_Excerpt to read_

Similarly for collapses over days, it is assumed by default that the each portion of the diurnal cycle is collapsed over all days that are present, But it is possible to restrict the days to be included, or group them into chunks, with the over_days keyword to collapse.

The calculation can be done with multiple collapse calls, which can be useful if the interim stages are needed independently, but be aware that the interim field constructs will have non-CF-compliant cell method constructs.

Calculate the multiannual maximum of the seasonal standard deviations with two separate collapse calls.
>>> b = a.collapse('T: standard_deviation within years',
...                within_years=cf.seasons(), weights='T')
>>> print(b)
Field: air_potential_temperature (ncvar%air_potential_temperature)
------------------------------------------------------------------
Data            : air_potential_temperature(time(40), latitude(5), longitude(8)) K
Cell methods    : area: mean time(40): standard_deviation within years
Dimension coords: time(40) = [1960-01-15 12:00:00, ..., 1969-10-16 12:00:00]
                : latitude(5) = [-75.0, ..., 75.0] degrees_north
                : longitude(8) = [22.5, ..., 337.5] degrees_east
                : air_pressure(1) = [850.0] hPa
>>> c = b.collapse('T: maximum over years')
>>> print(c)
Field: air_potential_temperature (ncvar%air_potential_temperature)

_What you will do_
In the excerpt on collapse calls, which keyword restricts or groups the days included in a collapse over days?

_Entries provided_
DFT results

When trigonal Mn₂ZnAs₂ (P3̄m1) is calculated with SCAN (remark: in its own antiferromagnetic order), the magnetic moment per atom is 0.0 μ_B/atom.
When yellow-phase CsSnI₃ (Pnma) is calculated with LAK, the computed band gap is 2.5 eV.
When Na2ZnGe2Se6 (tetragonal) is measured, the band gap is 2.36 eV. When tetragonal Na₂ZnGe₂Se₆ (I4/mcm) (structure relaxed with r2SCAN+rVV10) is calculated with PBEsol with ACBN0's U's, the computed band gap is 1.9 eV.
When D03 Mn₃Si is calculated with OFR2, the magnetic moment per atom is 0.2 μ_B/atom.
---
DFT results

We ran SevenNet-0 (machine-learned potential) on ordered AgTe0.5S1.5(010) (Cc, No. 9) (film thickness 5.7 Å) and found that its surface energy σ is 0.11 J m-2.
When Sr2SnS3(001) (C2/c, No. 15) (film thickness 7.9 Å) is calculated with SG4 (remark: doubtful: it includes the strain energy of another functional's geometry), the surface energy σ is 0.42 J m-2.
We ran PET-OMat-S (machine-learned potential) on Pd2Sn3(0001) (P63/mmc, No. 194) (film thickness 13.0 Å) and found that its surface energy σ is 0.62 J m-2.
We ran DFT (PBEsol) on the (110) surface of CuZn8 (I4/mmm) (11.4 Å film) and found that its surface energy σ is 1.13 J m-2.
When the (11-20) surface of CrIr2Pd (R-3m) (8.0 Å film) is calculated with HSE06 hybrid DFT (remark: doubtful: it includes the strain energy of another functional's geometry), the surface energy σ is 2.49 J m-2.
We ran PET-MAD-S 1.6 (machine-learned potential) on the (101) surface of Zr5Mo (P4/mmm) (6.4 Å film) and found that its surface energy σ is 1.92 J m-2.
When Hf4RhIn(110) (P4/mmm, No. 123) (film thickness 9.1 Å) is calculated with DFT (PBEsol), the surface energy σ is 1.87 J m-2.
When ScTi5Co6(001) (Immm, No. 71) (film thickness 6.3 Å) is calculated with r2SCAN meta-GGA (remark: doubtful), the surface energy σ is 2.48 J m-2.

_Exercise answer_
The over_days keyword.